25 real estate Instagram accounts to follow in 2026
The 25 best real estate Instagram accounts span five categories: luxury listing showcases, coaching educators, relatable content creators, brokerage brands, and industry reference media. Each teaches a different content skill, from hook writing to visual consistency.
Luxury and listing showcase
Ryan Serhant (@ryanserhant) posts listing tours, business content, and behind-the-scenes of high-volume deal-making from New York and nationally. Every post builds toward a larger narrative, giving viewers a reason to return. His Reels typically open on movement, a door swinging open or a camera gliding toward a view, earning the first three seconds before the home is fully revealed.
Fredrik Eklund (@fredrikeklund) mixes luxury listing reveals with lifestyle moments and personal content. Market posts and personal life coexist on one profile without competing. His listing cover frames almost always highlight the single most dramatic room in the property.

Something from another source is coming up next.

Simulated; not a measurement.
{"formula": "KNa2YSi6O15", "space_group": "Imma", "property": "point defect", "of": {"defect": "Zr on Y's site"}, "method": {"name": "r²SCAN supercell at one k-point, searched from several starting structures in PBEsol, corrected for its size, and set against HSE06's band edges", "program": "VASP 6.6.1, with our DFT code for the band edges and the permittivity, and pydefect 0.10.1 for the correction"}, "notes": ["Charges from +1 to −3 were calculated, in a supercell of 100 atoms whose images lie 10.1 Å apart. There, at one mean-value k-point, away from Γ, VASP relaxed 20 defect structures with PBEsol, and then, with r²SCAN, the best at each charge that the defect held. A relaxation stops, often at its first step in the second functional, once it is predicted to gain under 4 meV more in the first or 8 meV in the second, and that gain is counted. One that runs out of steps may have up to 50 meV left. The size correction (after Kumagai and Oba) uses a static permittivity of 5.8 to 7.6 by axis.", "The remaining notes are on the crystal's structure and ground state.", "The gap in r²SCAN is typically 20 to 30% too narrow, by our tests."], "caution": "Some of these results are doubtful; see the notes after them.", "structure": {"cell": {"a": 8.567, "b": 14.973, "c": 10.611}, "sites": [["K", "4e", 0, 0.25, 0.1803], ["Na", "8g", 0.25, 0.508, 0.25], ["Y", "4a", 0, 0, 0], ["Si", "8h", 0, 0.15, 0.7154], ["Si", "16j", 0.1722, 0.1456, 0.4686], ["O", "4e", 0, 0.25, 0.7749], ["O", "8h", 0, 0.0724, 0.8163], ["O", "8h", 0, 0.1202, 0.408], ["O", "8i", 0.2043, 0.25, 0.429], ["O", "16j", 0.1526, 0.1391, 0.6218], ["O", "16j", 0.1906, 0.0862, 0.0847]], "relaxed_in": "r²SCAN", "starting_structure": "a calculated one from the Materials Project"}, "values": {"host_band_gap_eV": 6.71, "stable_charges": [1, 0], "further_charges_may_be_stable": true, "transition_levels": [{"charges": "+1/0", "above_valence_band_eV": null, "below_conduction_band_eV": null}], "formation_energy_with_fermi_level_at_valence_band_top_eV": {"+1": -4.43, "0": null}, "formation_energy_with_fermi_level_in_mid_gap_eV": -1.08, "growth_for_these_energies": {"favours_the_defect": "most", "chemical_potentials_from_elements_at_0_K_eV": {"Zr": -2.39, "Y": -3.75}, "in_equilibrium_with": ["elemental Si", "solid Na₂Si₂O₅ from the Materials Project", "solid K₂ZrSi₆O₁₅ (structure by analogy)", "solid Na₂ZrSi₂O₇ from the Materials Project", "solid Na₂ZrSi₄O₁₁ from the Materials Project"]}, "unpaired_electrons": {"+1": 0, "0": 1}}, "ground_state": {"method": "r²SCAN", "program": "our DFT code", "energy_above_hull_meV_per_atom": 0, "magnetic_order": "none"}, "notes_on_the_results": {"notes": ["Aligned by the mean electrostatic potential, HSE06's valence-band top lies 0.84 eV below r²SCAN's, and its conduction-band bottom 0.28 eV above r²SCAN's, whose gap is 5.60 eV with the supercell's settings. Unless it is said below, a deep level stays put while those edges move, so its depth changes by that edge's shift.", "It isn't known whether the defect can turn negative.", "At a charge of +1, it has 6 O at 2.12 Å, where Y had 6 O at 2.23 to 2.27 Å. At a charge of 0 the defect has the localised electron. 88% of its orbital is on one Zr. The Zr's 6 bonds to O, of 2.12 Å, lengthen by between 0.05 and 0.12 Å.", "The following capture's numbers are only for information, and aren't settled, since the energy of one of its two charges isn't. At a charge of 0 the defect can capture a hole from the valence-band top, which frees 4.80 eV. The atoms then move, by 2.7 amu^½ Å in mass-weighted distance, and give 1.19 eV to phonons, so the emission peaks at 3.60 eV. Of that relaxation, 0.42 eV is the correction for the cell's size, mostly for the ions' polarisation beyond it. The motion and its forces are only those within the cell. By the forces that set off that motion, the phonons' mean energy is 95 meV, and so the Huang–Rhys factor is 13. That makes the band 0.79 eV wide at half its height in the cold, and 0.81 eV at 300 K. The two states' parabolas cross 2.7 eV up, which is the classical barrier to capture without light. Any error in HSE06's gap passes into these energies.", "Where Zr has a partly filled d or f shell, its levels are less sure, since r²SCAN misplaces such a shell. At a charge of −1 the extra electrons spread widely from each of the search's usual starting structures that settled in PBEsol, whose conduction band lies too low. So four distorted starting structures were relaxed again at a k-point where that band lies 0.82 eV higher. The lowest structure that kept those electrons localised was relaxed in r²SCAN at the usual k-point, and kept them there too.", "At a charge of 0 the electron settles deeply on Zr, whose empty d levels r²SCAN may put far too low, so that charge's energy and levels aren't settled.", "These numbers aren't settled, and are only for information. With the Fermi level at the valence-band top, the formation energy came out at 0.36 eV at a charge of 0. A localised carrier's energy is from an orbital of the distorted cell without it, and moves with its band edge from r²SCAN to HSE06. Counted from the valence-band top, the runs put the level (+1/0) at 4.80 eV.", "With the Fermi level at the valence-band top, the formation energy is 8.41 eV at a charge of −1. By these runs that charge is never stable, and in a larger cell the defect may not keep it.", "O₂ is taken as no richer than at 1000 K and 1 bar, and all else is at 0 K. With the Fermi level less than 4.43 eV above the valence-band top its energy is below zero, so it would form until it had pushed the Fermi level back.", "Only the nearest neighbours are listed, so longer bonds may be left out. HSE06 often makes so wide a gap too narrow, by a few tenths of an eV or, in the widest, by over 2 eV, so levels may lie further from one edge or both than is given, and one just inside the true gap may be missed. The edges' error also passes into the formation energies of charged states, and of those with a shallow or localised carrier."], "on_the_method": {"known_error": "Twenty donors' levels were 0.15 eV from measured ones on average, but the seven deeper than 0.1 eV were 0.4 off and the worst 1.4; formation energies were 0.5 eV off for Schottky and Frenkel pairs, nearly all in halides, and a like calculation of neutral oxygen vacancies was 0.8 eV off."}}, "run_times": {"this_property": ["Our DFT code, r²SCAN single point (50 atoms, 16 k-points): 23 s on 4 vCPUs (AMD EPYC).", "Our DFT code, HSE06 single point with band energies (50 atoms, 16 k-points, bands at 2 k-points): 3.1 min on 32 vCPUs (AMD EPYC).", "Our DFT code, r²SCAN single point with band energies (50 atoms, 36 k-points, bands at 4 k-points): 26 s on 16 vCPUs (AMD EPYC).", "Our DFT code, r²SCAN DFPT Γ-point phonons, permittivity and Born charges with their ground state (50 atoms, 16 k-points, further k-points of its own for the field's response): 2.2 min on 16 vCPUs (AMD EPYC).", "pydefect, finite-size charge corrections, 26 runs: 2 to 5 s each on 4 vCPUs, summing to 77 s.", "Its runs, timed or not, include those on the perfect crystal, and any on an element, but not those behind its hull of competing phases."]}}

Josh Flagg (@joshflagg1) posts Beverly Hills and Bel-Air architectural tours. The pattern is clean, wide shots with minimal graphic overlays. The home carries the post, and the caption delivers the key facts: price, beds, square footage, and a question to spark comments.
Josh Altman (@thejoshaltman) leads with fast, high-energy market commentary and listing previews. His format shows how to make a market update feel urgent in under 30 seconds. Short captions, bold statements, direct delivery.
Tracy Tutor (@tracytutor) blends luxury listings with candid agent-life content. Viewers know her voice and point of view before the listing details arrive. Personality anchors the feed.
Aaron Kirman (@aaronkirman) posts ultra-luxury architectural properties in Los Angeles. Watch how he photographs glass, water, and light. One compelling visual detail carries a post further than five average shots of the same room.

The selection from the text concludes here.